| Fourier series |
The representation of any periodic signal as a DC offset plus an infinite sum of sinusoids at integer multiples of the fundamental frequency: \(f(t) = a_0 + \sum_{n=1}^{\infty}[a_n\cos(n\omega_0 t) + b_n\sin(n\omega_0 t)]\). Named for Jean-Baptiste Joseph Fourier (1807). Allows filter analysis of complex periodic signals using phasor techniques. |
| Fundamental frequency |
The lowest frequency component in a periodic signal's Fourier series, equal to the reciprocal of the period: \(f_0 = 1/T\), \(\omega_0 = 2\pi f_0\). All other components (harmonics) are integer multiples of \(f_0\). Determines the perceived pitch of a musical tone. |
| Harmonics |
Sinusoidal frequency components at integer multiples of the fundamental frequency: \(2f_0\) (2nd harmonic), \(3f_0\) (3rd harmonic), etc. The relative amplitudes of harmonics determine the timbre (tonal color) of a sound. A pure sine wave has only the fundamental; a square wave contains odd harmonics only; a sawtooth wave contains all harmonics. |
| Harmonic content |
The set of harmonic amplitudes and phases that characterize a periodic waveform's frequency composition. Determined by computing the Fourier coefficients \(a_n\) and \(b_n\). Rich harmonic content produces complex, colorful timbres (saxophone, violin); sparse harmonic content produces pure, simple tones (flute, tuning fork). |
| Spectrum |
The frequency-domain representation of a signal, showing the amplitudes and phases of its frequency components. For a periodic signal, the spectrum is discrete — consisting of lines at \(f_0, 2f_0, 3f_0, \ldots\). For an aperiodic signal, the spectrum is continuous. The spectrum is the "fingerprint" of a signal in the frequency domain. |
| Frequency spectrum |
The graphical or mathematical representation of a signal's Fourier components plotted versus frequency.

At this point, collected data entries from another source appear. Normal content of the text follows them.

When a neutral Ta vacancy in TaW2Mo [Fm-3m] (32-atom cell, from the pure elements) is calculated with SevenNet-l3i5 (machine-learned potential), the defect formation energy is 3.10 eV.
We ran HSE06 on a neutral Se-on-Cu antisite in CuGePSe [R3m] (28-atom cell, from the pure elements) (remark: doubtful: it includes the strain energy of another functional's geometry) and found that its defect formation energy is 3.17 eV.
We ran r²SCAN on a neutral yttrium-on-copper antisite defect (YCu) (12-fold site) in YCu3Al2 [Cmmm, orthorhombic] (vs. pure elements, 36 atoms/cell) and found that its defect formation energy is 2.53 eV.
We ran r²SCAN+D3(BJ)-ATM on a neutral missing tin atom (VSn) in SnGa2O4 [Ama2, orthorhombic] (vs. pure elements, 42 atoms/cell) and found that its defect formation energy is 3.89 eV.
We ran PBEsol on a neutral Co vacancy (next to 6 Co, 7 Ga and 1 Ge) in Co6Ga5Ge [Cmmm] (36-atom cell, from the pure elements) and found that its defect formation energy is 0.13 eV.
We ran r²SCAN+SOC on a neutral missing titanium atom (VTi) (site 3 of 4) in Ti6InBi [Amm2, orthorhombic] (vs. pure elements, 32 atoms/cell) (remark: doubtful: it includes the strain energy of another functional's geometry) and found that its defect formation energy is 1.27 eV.
We ran PBEsol on a neutral missing tellurium atom (VTe) (site 3 of 3) in Pb7SeTe6 [I4/mmm, tetragonal] (vs. pure elements, 28 atoms/cell) and found that its defect formation energy is 1.76 eV.
We ran mBEEF on a neutral missing magnesium atom (VMg) (site 1 of 3) in Mg3Zn4S7 [Cm, monoclinic] (vs. pure elements, 42 atoms/cell) (remark: doubtful: it includes the strain energy of another functional's geometry) and found that its defect formation energy is 6.32 eV.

The amplitude spectrum shows ( |
| Waveform symmetry |
Geometric properties of a periodic waveform that simplify Fourier analysis by eliminating entire classes of coefficients before computation. Even symmetry means \(f(-t) = f(t)\); odd symmetry means \(f(-t) = -f(t)\); half-wave symmetry means \(f(t + T/2) = -f(t)\). Symmetry reduces integration effort significantly. |
| Even symmetry |
A waveform property where \(f(-t) = f(t)\) — the function is a mirror image about the vertical axis. Consequence: all sine coefficients \(b_n = 0\). Only cosine terms remain in the Fourier series. A cosine wave is the classic even function. Waveforms symmetric about a peak exhibit even symmetry. |
| Odd symmetry |
A waveform property where \(f(-t) = -f(t)\) — the function has 180° rotational symmetry about the origin. Consequences: DC term \(a_0 = 0\), and all cosine coefficients \(a_n = 0\). Only sine terms remain. A sine wave is the classic odd function. Triangle waves and sawtooth waves passing through zero can exhibit odd symmetry. |
| Half-wave symmetry |
A waveform property where the negative half-cycle is the mirror of the positive half-cycle: \(f(t + T/2) = -f(t)\). Consequence: all even harmonics are zero — only odd harmonics (\(n = 1, 3, 5, \ldots\)) are present. Square waves and triangle waves with no DC offset both exhibit half-wave symmetry. |